## YOUR GOAL
Copy, exactly and without additions, every line in the records below from the one holding "Raman scattering) |" through the one holding "splitting | 736 | - |", both ends included.

## PROVIDED DATA

| compound | space group | case | functional | remark | highest phonon wavenumber at q = 0 (without LO–TO splitting) [cm-1] | observed |
|---|---|---|---|---|---|---|
| RbCO3 | R-3c | - | GGA-PBEsol | without LO-TO splitting | 1433 | - |
| InTi3B | Pm-3m | - | LDA | without LO-TO splitting | 699 | - |
| ordered In0.2Al0.8P0.8Sb0.2 | R3m | -1.5% uniaxial strain parallel to [11-20] | r²SCAN | without LO-TO splitting | 467 | - |
| MnB | Cmcm | - | r²SCAN | without LO-TO splitting | 745 | - |
| GeRu2O6 | P-31m | cell parameters taken from PbRu2O6 | GGA-PBEsol | without LO-TO splitting | 573 | - |
| InLiCs2F6 | P-3m1 | - | r2SCAN+D3(BJ) | without LO-TO splitting | 529 | - |
| half-Heusler BiIrHf | F-43m | - | GGA-PBEsol | without LO-TO splitting | 158 | - |
| TaRhAl | Imma | on the lattice of TaCuAl | GGA-PBEsol | without LO-TO splitting | 545 | - |
| Al6InN7 | R3m | -0.5% uniaxial strain parallel to [0001] | r²SCAN | without LO-TO splitting | 891 | - |
| Al4Ga3Sb7 | I-4m2 | - | r²SCAN | without LO-TO splitting | 340 | - |
| 2H-gallium(II) sulfide | - | - | SevenNet-0+D3(BJ) (machine-learned potential) | without LO-TO splitting | 332 | highest zone-centre phonon = 360.6 cm⁻¹ (β, single crystal, 298 K, A1g, highest Raman-active mode, Raman scattering) |
| CoBaAsO6 | P312 | - | HSE06 | without LO-TO splitting | 736 | - |
| TiSn2S3Se3 | P3m1 | external pressure of 0.5 GPa | r2SCAN+rVV10 | without LO-TO splitting | 348 | - |
| Cu2AuPtPd | Cm | external pressure of 2.5 GPa | PET-OMat-S (machine-learned potential) | without LO-TO splitting | 203 | - |
| SbNTe | P2_1/c | +2% (001) biaxial strain | HSE06+D3(BJ) | without LO-TO splitting | 2463 | - |
| infinite-layer CuSrO2 | P4/mmm | - | PET-OMAD-S (machine-learned potential) | without LO-TO splitting | 506 | CuSrO2 (Cmcm): highest zone-centre phonon = 580 cm⁻¹ (single crystal, polarized far-infrared reflectivity fit) |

## EXERCISE RESULT
| 2H-gallium(II) sulfide | - | - | SevenNet-0+D3(BJ) (machine-learned potential) | without LO-TO splitting | 332 | highest zone-centre phonon = 360.6 cm⁻¹ (β, single crystal, 298 K, A1g, highest Raman-active mode, Raman scattering) |
| CoBaAsO6 | P312 | - | HSE06 | without LO-TO splitting | 736 | - |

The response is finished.